Spectral Picard–Vessiot fields for Algebro-geometric Schrödinger operators

Morales, Juan J.; Rueda, Sonia L.; Zurro, Maria-Angeles

doi:10.5802/aif.3425

Spectral Picard–Vessiot fields for Algebro-geometric Schrödinger operators
[Corps spectraux de Picard–Vessiot pour les opérateurs de Schrödinger algébro-géométriques]

Morales, Juan J.¹ ; Rueda, Sonia L.² ; Zurro, Maria-Angeles ³

¹ Dpto. de Matemática Aplicada. E.T.S. Edificación. Universidad Politécnica de Madrid. Avda. Juan de Herrera 6. E-28040, Madrid (Spain)
² Dpto. de Matemática Aplicada. E.T.S. Arquitectura. Universidad Politécnica de Madrid. Avda. Juan de Herrera 4. E-28040, Madrid (Spain)
³ Dpto. de Matemáticas. Facultad de Ciencias. Universidad Autónoma de Madrid. Ciudad Universitaria de Cantoblanco. E-28049 Madrid (Spain)

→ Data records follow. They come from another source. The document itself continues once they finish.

DFT results

wurtzite AlN with Hf on 4.17% of the cation sites and C on 4.17% of the anion sites, stress-free, one quasi-random Al46Hf2C2N46 cell, uniform polarization reversal through the layered hexagonal structure | r2SCAN meta-GGA (remark: the same calculation in r2SCAN+rVV10 missed its lab check; real films switch at far lower fields) | intrinsic coercive field from the path's steepest slope (forward) 29.0 MV/cm | intrinsic coercive field from the path's steepest slope (backward) 28.0 MV/cm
First-principles data

* FeB-type TiSi (space group Pnma), (110) surface, 7.9 Å film: DFT-HSE06 DOS near EF (about ±0.2 eV) 0.368 states/eV per atom
* ScSbSe3 (space group P2_1/m, monoclinic), free-standing 2D crystal, 1-layer: vdW-DF-C09 EA 4.7 eV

DFT results

Ru2O5 (Pbam)
functional: DFT (r2SCAN)
net magnetic moment μ: 0.00 μB per atom

Rh2OS2 (C2/c)
functional: r2SCAN+rVV10
net magnetic moment μ: 0.00 μB per atom

Tutton salt Tl2Mn(SO4)2·6H2O
functional: r2SCAN+U+rVV10
bulk modulus B: 30 GPa

aluminum(III) oxide (P4/m)
functional: DFT (r2SCAN)
ε_∞ (r2SCAN): 2.62
observed: Al2O3 (amorphous): electronic permittivity 3.2

Ba3Fe3CrW3O18 (P3)
functional: r2SCAN+U
stabilization energy of the most stable spin configuration found, collinear or not, relative to the trial's own configuration: 10.3 meV per magnetic atom
stabilisation energy of non-collinear magnetic order at fixed crystal structure: 12.5 meV per magnetic atom
E(lowest collinear) − E(noncollinear): 9.2 meV per magnetic atom
noncoplanar energy gain ΔE vs. the lowest collinear or coplanar spin arrangement: 0.0 meV per magnetic atom
energy of the FM state above the lowest magnetic order (collinear or noncollinear): 159 meV per magnetic atom

MnFe6In3GaTiO18 (P312)
functional: r2SCAN+U
maximum local magnetic moment: 4.33 μB
magnetic polarization J: 0.17 T
energy of the lowest non-ferromagnetic order relative to the ferromagnetic state: -196 meV per magnetic atom

Fe4C (I4/mmm)
functional: DFT (r2SCAN)
net magnetic moment μ: 2.11 μB per atom

HfSnSe3 (Pnma)
functional: DFT (r2SCAN)
enthalpy of formation: -1.12 eV atom⁻¹

lanthanum zirconium oxide (Fd-3m)
functional: DFT (r2SCAN)
net magnetic moment μ: 0.00 μB per atom

Ba3ScInSb4 (Pmn2_1)
functional: DFT (r2SCAN)
net magnetic moment μ: 0.00 μB per atom

kyanite (Al2SiO5)
functional: hybrid DFT (HSE06)
enthalpy of formation: -3.06 eV atom⁻¹
observed: formation enthalpy -2593.8 kJ/mol (kyanite, 298.15 K)

CoAlB (Pmmn)
functional: DFT (r2SCAN)
net magnetic moment μ: 0.00 μB per atom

1. karrooite (MgTi2O5) (space group Cmcm), Mg vacancy: r2SCAN with HSE06 band edges trap level E_t − E_v (+3/+2) 0.97 eV, trap depth E_c − E_t (+3/+2) 3.52 eV, trap level E_t − E_v (+2/+1) 1.19 eV, trap depth E_c − E_t (+2/+1) 3.29 eV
We ran r²SCAN on Cs₄SnCl₆ [R-3c, no. 167] and found that its density is 3.42 g/cm³, its energy above competing phases is -2 meV/atom and its cohesive energy is 3.24 eV/atom. When RhGeSe [P21/c] is calculated with r²SCAN, the density is 7.88 g/cm³, the energy above competing phases is 81 meV/atom, the cohesive energy is 4.45 eV/atom and the states at Fermi level is 0.10 per eV per atom. We ran r²SCAN+U on Ag₃Fe₂O₅ [P-1, no. 2] and found that its density is 6.67 g/cm³ and its energy above competing phases is 27 meV/atom. When Sr₂Mn₄GeP₃ [P3m1, no. 156] is calculated with r²SCAN, the density is 4.32 g/cm³, the cohesive energy is 3.86 eV/atom and the states at Fermi level is 0.18 per eV per atom.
Calculated properties

| crystal | space group | case | functional | result |
|---|---|---|---|---|
| SrPt3P | P4mm | - | PBEsol | N(E) within ~0.2 eV of EF 0.560 states/eV per atom; isotropic shear modulus μ (Hill approximation) 56.51 GPa; Young's modulus (Voigt–Reuss–Hill average) 150.7 GPa; elastic stiffness coefficient c11 197.8 GPa; elastic stiffness coefficient c12 100.2 GPa; elastic stiffness coefficient c13 133.0 GPa |
| Ag2Pt3Zn | P4/mmm | - | PBEsol | lowest optical-branch frequency at the BZ center (negative for an imaginary mode) 53.26 cm-1 |
| BaZnOTe | P63mc | - | SCAN+rVV10 | mean atomic volume 25.4 Å^3/atom |
| AgGaSe2O8 | C2/m | -1% biaxial strain in the (001) plane | LDA | computed Eg 1.32 eV |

First-principles data

## tetragonal CuO (cupric oxide) [P4$_{2}$/mmc, tetragonal]
PBE results
volume: 11.4 Å³/atom
experimental value: CuO (C2/c): volume = 10.13 Å³/atom (diffraction)

## LiNbO2 [P63/mmc]
r²SCAN results
volume: 9.5 Å³/atom
experimental value: volume = 9.66 Å³/atom (diffraction)

## In3Sb3SeTe8 [Cm]
PBE+D3 results
volume: 31.6 Å³/atom

## zinc-blende mercury selenide [F$\bar{4}$3m, cubic]
r²SCAN results
volume: 29.7 Å³/atom
experimental value: volume = 28.15 Å³/atom (diffraction)

## orthorhombic niobium nitride (Nb$_{3}$N$_{5}$) [Cmcm, orthorhombic]
PBEsol results
volume: 12.6 Å³/atom

## rhombohedral AlBAs$_{2}$ [R3m, rhombohedral]
PET-OMat-S (machine-learned potential) results
volume: 18.7 Å³/atom

## orthorhombic intermetallic MnCoPdNi [Pmm2, orthorhombic]
MACE-MPA-0 (machine-learned potential) results
volume: 12.9 Å³/atom

## monoclinic SnPbSi$_{4}$Ge$_{6}$ [Pm, monoclinic]
PBE results
volume: 24.8 Å³/atom

## orthorhombic magnesium zinc tin oxide (MgZnSnO$_{4}$) [Imma, orthorhombic]
LDA results
volume: 11.2 Å³/atom

## Pd3PtAl3Ge [R3]
MACE-MPA-0 (machine-learned potential) results
volume: 14.8 Å³/atom

## cubic Cs$_{2}$PbGeCl$_{6}$ [Fm$\bar{3}$m, cubic]
PBEsol results
volume: 31.7 Å³/atom

## tetragonal calcium cobalt phosphide (CaCo$_{2}$P$_{2}$) [I4/mmm, tetragonal]
PET-OMat-S (machine-learned potential) results
volume: 14.2 Å³/atom

## In2Ga4PSb5 [Pm]
LDA results
volume: 28.2 Å³/atom

## monoclinic Sb$_{4}$Se$_{3}$Te$_{2}$S [Pm, monoclinic]
PBE+D3(BJ) results
volume: 27.6 Å³/atom

## trigonal strontium tantalum niobium oxide (Sr$_{5}$Ta$_{2}$Nb$_{2}$O$_{15}$) [P$\bar{3}$m1, trigonal]
r²SCAN results
volume: 13.3 Å³/atom

## monoclinic GaAl$_{2}$As$_{2}$P [Cm, monoclinic]
PET-MAD-S 1.6+D3(BJ) (machine-learned potential) results
volume: 21.7 Å³/atom

## Li2CS3 [C2/c]
MACE-MPA-0 (machine-learned potential) results
remark: doubtful: it relaxed to a cell whose proportions differ from the given one's by over 8%
volume: 20.4 Å³/atom

## zinc-blende SiGe
PET-MAD-S 1.6 (machine-learned potential) results
volume: 21.4 Å³/atom

## matlockite (PbFCl)
RPBE results
volume: 22.3 Å³/atom
experimental value: volume = 20.32 Å³/atom (diffraction)

## monoclinic Pt$_{3}$S$_{2}$Se$_{4}$ [C2/m, monoclinic]
rev-vdW-DF2 results
volume: 20.1 Å³/atom

## rhombohedral intermetallic TaW$_{3}$ [R$\bar{3}$m, rhombohedral]
PET-OMAD-S (machine-learned potential) results
volume: 16.1 Å³/atom

## orthorhombic vanadium cobalt silicide (VCoSi) [Pnma, orthorhombic]
PBE results
volume: 12.0 Å³/atom
experimental value: volume = 12.23 Å³/atom (293 K, diffraction)

## monoclinic Ge$_{2}$Si$_{5}$C$_{5}$ [Cm, monoclinic]
PET-OMat-S (machine-learned potential) results
volume: 16.1 Å³/atom

## W2MoGe6 [C222]
PET-MAD-S 1.6 (machine-learned potential) results
volume: 14.9 Å³/atom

DFT results

Compound & Functional & Result \\
\hline
H/F co-terminated diamond (111) (66.7% H, 33.3% F, ε = −1%) & DFT (PBEsol) & ΔE of the grafting reaction 0.270 eV per site \\
⅔ H + ⅓ Br on Si(111) at +0.7% strain & VASP (PBE) & ΔE of the grafting reaction -0.245 eV per site; ionization potential 5.10 eV; E$_{ea}$ 4.57 eV \\
Si-polar 3C-SiC(111) surface with a mixed 2:1 F/Br termination & our DFT code (LDA) & ΔE of the grafting reaction -1.02 eV per site; E$_{ea}$ 6.06 eV \\
Ge(111) terminated with 2/3 I and 1/3 Br under +3% strain & DFT (PBEsol) & ΔE of the grafting reaction -0.707 eV per site \\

Annales de l'Institut Fourier, Tome 71 (2021) no. 3, pp. 1287-1324.

Résumé
Abstract

Ce travail est une étude Galoisienne du problème spectral $L Ψ = λ Ψ$ , pour les opérateurs différentiels algébro-géométriques du second ordre $L$ , avec des coefficients dans un corps différentiel, dont le corps de constantes $C$ est algébriquement clos et de caractéristique zéro. Notre approche considère le paramètre spectral $λ$ une variable algébrique sur $C$ , ce qui amène à considérer un nouveau corps de coefficients pour $L - λ$ , dont le corps de constantes est le champ $C (Γ)$ de la courbe spectrale $Γ$ . Puisque $C (Γ)$ n’est plus algébriquement clos, le besoin se fait sentir d’une nouvelle structure algébrique, générée par les solutions du problème spectral sur $Γ$ , appelée « Corps spectral de Picard–Vessiot » de $L - λ$ . On prouve un théorème d’existence en utilisant l’algèbre différentielle, permettant de retrouver la théorie classique de Picard–Vessiot pour chaque $λ = λ_{0}$ . Pour les courbes spectrales rationnelles, on établit le cadre algébrique approprié pour résoudre $L Ψ = λ Ψ$ de manière analytique et pour utiliser l’intégration symbolique. Nous illustrons nos résultats pour les solitons de Rosen-Morse.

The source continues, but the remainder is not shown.